Set up breading station:
In a shallow bowl, combine flour, garlic powder, onion powder, paprika, salt, and pepper.
In a second shallow bowl, beat the eggs.
In a third shallow bowl, combine panko breadcrumbs and grated Parmesan cheese.
Bread the chicken:
Dredge each chicken breast in the flour mixture, coating evenly, then dip into the beaten eggs, and finally coat with the panko-Parmesan mixture, pressing gently to ensure the breadcrumbs stick.
Cook the chicken:
Heat olive oil and butter in a large skillet over medium-high heat. Once the butter is melted and the oil is hot, add the chicken breasts.
Cook for 5-7 minutes on each side until golden brown and crispy. The internal temperature should reach 165°F (75°C).
Remove the chicken from the skillet and set aside to keep warm.
Make the Mushroom Sauce:
Sauté the onions and garlic:
In the same skillet, add butter and sauté the chopped onion over medium heat until softened, about 3 minutes.
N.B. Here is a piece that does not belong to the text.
Simulation summary

With GW (G0W0@HSE06), we obtain for tetragonal Sr$_{2}$Ca$_{2}$Bi$_{2}$S in I4/mmm (-4.5% axial strain in the [001] direction) a calculated electronic band gap of 1.11 eV. Calculations on trigonal Ge$_{5}$Si$_{2}$C in P3m1 (-1.5% axial strain in the [11$\bar{2}$0] direction) with WC yield a calculated electronic band gap of 0.00 eV. Calculations on tetragonal HfPdNi$_{2}$Ge$_{2}$ in P4mm (+3% (001) biaxial strain, out-of-plane dimension fixed) with HISS+SOC yield a calculated electronic band gap of 0.00 eV. With HSE06, we obtain for gallium antimonide ((111) in-plane biaxial strain of -1.2%) a calculated electronic band gap of 0.86 eV. Experimentally, unstrained GaSb (F-43m) has a band gap of 0.67 eV. Calculations on orthorhombic LaMoN$_{3}$ in Pmc2$_{1}$ (-1.6% axial strain in the [010] direction) with r²SCAN+SOC yield a calculated electronic band gap of 0.83 eV. With HISS, we obtain for tetragonal Sr$_{2}$CaAu in P4mm a calculated electronic band gap of 0.00 eV. Calculations on monoclinic Hf$_{3}$TaSe$_{6}$Te$_{2}$ in P2/m with HSE06 yield a calculated electronic band gap of 0.00 eV. With DD-RSH-CAM, we obtain for triclinic Ba$_{2}$Se$_{3}$ in P$\bar{1}$ a calculated electronic band gap of 2.35 eV. Calculations on trigonal PtZn$_{2}$ in P$\bar{3}$m1 with vdW-DF3-opt1 yield a calculated electronic band gap of 0.00 eV. Calculations on tetragonal CsIn$_{4}$I$_{5}$ in I4/m with HSE06 yield a calculated electronic band gap of 2.52 eV. With PBEsol+DMFT, we obtain for tetragonal Mo$_{2}$Al$_{3}$ in P4/m a calculated electronic band gap of 0.00 eV. With HSE06, we obtain for B2NAs in P-4m2 (+1.6% uniaxial strain along [001]) a calculated electronic band gap of 0.70 eV. With SOGGA, we obtain for Sr3BAsO3 in P63/mmc a calculated electronic band gap of 1.84 eV. Calculations on rhombohedral Ba$_{2}$In$_{3}$Ge in R$\bar{3}$m with HSE06 yield a calculated electronic band gap of 0.00 eV. With HSE06, we obtain for orthorhombic W$_{3}$NbC$_{2}$N$_{2}$ in Pmm2 a calculated electronic band gap of 0.00 eV. Calculations on α-cadmium sulfate (external pressure of 4 GPa) with M06-SX yield a calculated electronic band gap of 6.09 eV. Calculations on monoclinic Ba$_{2}$YZrO$_{6}$ in C2/m with GAM yield a calculated electronic band gap of 0.00 eV. With M11, we obtain for 3R-molybdenum diselenide (-2% axial strain in the [11$\bar{2}$0] direction) a calculated electronic band gap of 5.57 eV. As measured, MoSe2 (3-layer polytype, R3m) has an optical gap of 1.51 eV (nanostructure, 2 layers, photoluminescence). With r²SCAN+D3(BJ), we obtain for tetragonal calcium diazenide in I4/mmm a calculated electronic band gap of 0.00 eV. With r²SCAN+D3(BJ)-ATM, we obtain for triclinic RbAlBr$_{6}$ in P1 a calculated electronic band gap of 2.51 eV. Calculations on RbMgN3O6 in R3 with PBEsol+D3 yield a calculated electronic band gap of 2.48 eV. With HISS+SOC, we obtain for trigonal Pb$_{3}$Sn$_{3}$S$_{2}$Se$_{4}$ in P$\bar{3}$m1 (+0.75% axial strain in the [1$\bar{1}$00] direction) (remark: doubtful: so small a gap may close between the k-points) a calculated electronic band gap of 0.05 eV. With HSE12s, we obtain for tetragonal Mg$_{4}$Co in I4/m a calculated electronic band gap of 0.00 eV. With CAM-B3LYP+SOC, we obtain for monoclinic barium thiosilicate in P2$_{1}$/m a calculated electronic band gap of 7.06 eV. With vdW-DF3-opt1, we obtain for HfSeH2 in R3m (-2.25% biaxial strain in the (0001) plane) a calculated electronic band gap of 0.42 eV. With r²SCAN+D4, we obtain for tetragonal Al$_{7}$PSb$_{6}$ in I$\bar{4}$m2 a calculated electronic band gap of 1.17 eV. With PBEsol, we obtain for ZrRh3 in Pm-3m (on the lattice of TiRh3) a calculated electronic band gap of 0.00 eV. Calculations on tetragonal Sc$_{4}$BiSb$_{3}$Te$_{4}$ in I4mm with r²SCAN+SOC yield a calculated electronic band gap of 0.00 eV. Calculations on beta-yttrium disilicate with r²SCAN+SOC yield a calculated electronic band gap of 5.45 eV. With TASK, we obtain for rhombohedral BiAsSe$_{3}$ in R3m a calculated electronic band gap of 0.89 eV. With HSE06, we obtain for zinc-blende SiGe (+0.75% axial strain in the [110] direction) a calculated electronic band gap of 1.03 eV. Experiment gives Si0.5Ge0.5 (alloy, amorphous) an optical gap of 1.43 eV (film, hydrogenated a-Si,Ge:H, about 50 at.% Ge, magnetron sputtered, Tauc plot). With r²SCAN, we obtain for monoclinic Tl$_{2}$SrPb$_{2}$Se$_{4}$ in C2/m a calculated electronic band gap of 1.20 eV.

Add minced garlic and cook for another 30 seconds, until fragrant.
Cook the mushrooms:
Add the sliced mushrooms to the skillet and cook for 5-7 minutes, stirring occasionally, until the mushrooms release their moisture and become golden brown.
Make the sauce:
Pour in the chicken broth, scraping up any browned bits from the skillet. Bring to a simmer and cook for 3-4 minutes.
Stir in the heavy cream and bring the mixture back to a simmer. Let it cook for another 2-3 minutes, allowing the sauce to thicken slightly.
Stir in the grated Parmesan cheese and season with salt and pepper to taste.
Combine:
Return the crispy chicken to the skillet, spooning the sauce and mushrooms over the top. Let it simmer for 2-3 minutes to allow the flavors to meld.
Serve:
Garnish with fresh chopped parsley before serving. Serve hot with mashed potatoes, rice, or pasta to soak up the delicious mushroom sauce.